Mistake: Testing latency only on a development GPU and not the deployment hardware.
A PyTorch model that runs in 8ms on an A100 may run in 45ms on the DRIVE Orin with native PyTorch. TensorRT FP16 on the Orin may achieve 9ms. INT8 on the Orin's DLA may achieve 5ms. Always profile on target hardware. Latency is not transferable across hardware platforms without measurement.
Tip: Use separate detection heads for different camera types rather than one universal model.
Fisheye cameras produce heavily distorted images where standard bounding box detection degrades significantly. Train separate detection heads (or separate models) for fisheye vs. rectilinear cameras. Deformable convolutions handle fisheye distortion better than standard convolutions. The accuracy improvement from camera-type-specific models is substantial and the serving cost is minimal since cameras of each type run in parallel anyway.
Interview Q&A
Q: Design a production computer vision system for autonomous vehicle perception with 30 cameras at 100Hz.
A: The constraints define the architecture. 30 cameras at 100Hz = 3,000 frames per second total, but they share the 10ms window. I group cameras: 8 cameras can be processed in a batched forward pass in 8ms on a TensorRT-optimized YOLOv9 or RT-DETR model. Three camera groups run in parallel on three DLA cores, each processing 10 cameras in 8ms. Model: YOLOv9-M for side and rear cameras, RT-DETR for forward cameras (better at small distant pedestrians). Both exported to TensorRT INT8 and run on the Orin's DLA. After detection, ByteTrack for multi-object tracking (2ms). Kalman filtering for velocity estimation. LiDAR-camera fusion for 3D position estimation (1ms, uses precomputed calibration matrices). Total: 11ms - just within budget with 1ms margin. Continuous improvement via active learning: select uncertainty-and-diversity-maximizing frames for annotation, weekly model updates validated against regression test suite before deployment.
Q: How do you quantize a vision model for edge deployment without losing critical recall on pedestrians?

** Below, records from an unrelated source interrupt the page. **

- AgTlSe2 (#119): MACE-MPA-0 (machine-learned potential) formation energy 0.02 eV per atom
- MgZnV2F10 (#5): LAK (remark: doubtful: it includes the strain energy of another functional's geometry) formation energy -3.38 eV per atom
- Hf2ZrGeO8 (P2): DFT (PBE) formation energy -2.97 eV per atom
- BaSnHf2O6 (#25): MACE-MPA-0 (machine-learned potential) formation energy -3.10 eV per atom
- HAsTe3 (#148): DFT (PBEsol) formation energy 0.23 eV per atom
- SbAlPAs (P3m1): PET-MAD-S 1.6+D3(BJ) (machine-learned potential) formation energy -0.13 eV per atom
- Tm3Mn8In (#194): DFT (PBE) formation energy 0.04 eV per atom
- TaTi4N5 (P-6m2): DFT (PBE) (remark: doubtful: it includes the strain energy of another functional's geometry) formation energy -1.56 eV per atom
- PbSnS2 (#166): DFT (PBEsol) formation energy -0.50 eV per atom
- Ga2AlBN4 (Pm): DFT-LDA (remark: doubtful: it includes the strain energy of another functional's geometry) formation energy -1.06 eV per atom
- ZrAgZnC2 (#119): PET-OMAD-S (machine-learned potential) formation energy 0.52 eV per atom
- Zr2Y (R-3m): DFT (PBEsol) formation energy 0.10 eV per atom
- In2AlAs3 (#20): PET-OMAD-S+D3(BJ) (machine-learned potential) formation energy -0.20 eV per atom
- Hf4Sn2SiGeO16 (#115): DFT (PBE) (remark: doubtful: it includes the strain energy of another functional's geometry) formation energy -2.53 eV per atom
- CaFeCoBi2 (#119): PET-OMat-S (machine-learned potential) formation energy 0.07 eV per atom
- Cr3B2Ge (#194): DFT (PBE) formation energy -0.07 eV per atom
- GdRh3B (#221): DFT (PBEsol) formation energy -0.75 eV per atom
- Pb2CGe (#156): revTPSS (remark: doubtful: it includes the strain energy of another functional's geometry) formation energy 1.05 eV per atom
- NaLiBi2O6 (#65): DFT (PBE) formation energy -1.02 eV per atom
- HfTa3O8 (#65): SevenNet-l3i5 (machine-learned potential) formation energy -2.62 eV per atom
- AuGaTe2 (#160): PET-OMat-S (machine-learned potential) formation energy -0.19 eV per atom
- GaB3N2As2 (#25): SevenNet-0 (machine-learned potential) (remark: doubtful: it includes the strain energy of another functional's geometry) formation energy 0.12 eV per atom
- BaZrCo2Zn8 (#187), moments aligned ferromagnetically: DFT (PBE) formation energy -0.04 eV per atom
- Nd5Mn14B10 (Fmmm): DFT (PBE) formation energy -0.23 eV per atom
- InGaP2 (P3m1): PBEsol+D3 formation energy -0.26 eV per atom
- SnWSe4 (#10): DFT-LDA (remark: doubtful: it includes the strain energy of another functional's geometry) formation energy -0.27 eV per atom
- Sr3CaNb2O9 (#164): DFT (PBE) formation energy -2.91 eV per atom
- MnFe2Pd (#187): MACE-MPA-0 (machine-learned potential) formation energy 0.11 eV per atom
- CoCu2Al (P2/m): DFT (PBE) formation energy -0.14 eV per atom
- Cu2ZnCrO4 (#20): PBE+U formation energy -1.32 eV per atom
- BaCaW2S6 (P4/mmm): DFT-LDA (remark: doubtful: it includes the strain energy of another functional's geometry) formation energy -1.08 eV per atom
- Fe7Ru (#229): r2SCAN meta-GGA formation energy 0.02 eV per atom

A: Post-training quantization first, with careful calibration. Calibration data should be drawn from the same distribution as deployment - use a representative dataset of challenging scenarios (night, rain, occlusion). After PTQ, measure pedestrian-specific recall at the operating IoU threshold. If recall drops more than 0.5%, switch to quantization-aware training (QAT). QAT simulates quantization during fine-tuning using fake quantization operators, allowing the model to adapt its weight distribution to be quantization-friendly. QAT typically recovers 50-80% of the recall loss from PTQ. Additionally: use sensitivity analysis to identify which layers are most sensitive to quantization (typically the first and last layers) and keep those in FP16 while quantizing the rest to INT8. This mixed-precision approach recovers quality in the most sensitive layers with minimal latency cost.

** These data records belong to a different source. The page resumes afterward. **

DFT results

Ba3Ta2VO9 (P-3m1), (0001) surface, ending in half a plane of V over Ba, from the bulk band edges / HSE06 hybrid DFT / electron affinity: 0.89 eV
(-1 1 2) triclinic ordered Hf0.75Ti0.25O2 surface (P-1, no. 2), terminated by 2 O, with 3 O beneath, from the bulk band edges / HSE06 hybrid DFT / electron affinity: 3.34 eV
(0 0 1) tetragonal ordered Mg0.25Cd0.25Zn0.5Se surface (I-42m, no. 121), terminated by a half-occupied layer of Zn, with 2 Se beneath, from the bulk band edges / r2SCAN+rVV10 / electron affinity: 4.03 eV
(1 0 -1) monoclinic Ba2GeSe2S2 surface (P2_1/m, no. 11), Ba-terminated, with S beneath, from the bulk band edges / r2SCAN+rVV10 / electron affinity: 2.06 eV
(1 3 0) orthorhombic BaFeN2 surface (Cmce, no. 64), Ba-terminated, with N, Fe, N and Ba beneath, from the bulk band edges / r2SCAN meta-GGA (remark: The ionisation energy lies outside the usual range, so it may be wrong) / electron affinity: 1.14 eV
(1 1 0) eulytite-type Bi4Ge3O12 surface, O-terminated, with a half-occupied layer of Bi, O and Ge beneath, from the bulk band edges / HSE06 hybrid DFT / electron affinity: 2.38 eV
(1 0 -1) monoclinic AgOCN surface (P2_1/m, no. 11), O-terminated, with C beneath, from the bulk band edges / HSE06 hybrid DFT / electron affinity: 2.17 eV
(1 0 0) monoclinic Cs4PbO3 surface (P2_1, no. 4), Cs-terminated, with Cs and O beneath, from the bulk band edges / r2SCAN+rVV10 / electron affinity: -0.44 eV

Q: How does active learning work for improving a vision model continuously in production?
A: The core insight is that you cannot annotate every frame - at 100Hz with 30 cameras, that is millions of frames per hour. Active learning selects which frames provide the most information per annotation cost. Two key signals: uncertainty (frames where the model is least confident - low confidence detections, detection disappearing and reappearing across frames) and diversity (frames most different from the existing training set, measured by embedding distance). A sampling strategy that balances both prevents redundant annotation of easy common scenes and focuses budget on rare, challenging scenarios (unusual lighting, novel object configurations, edge cases). In production: run inference on every frame, compute uncertainty and diversity scores, queue high-scoring frames for human annotation, retrain weekly on the augmented dataset. This creates a data flywheel: the model improves, new model failures reveal new challenging scenarios, those scenarios are annotated, the cycle continues.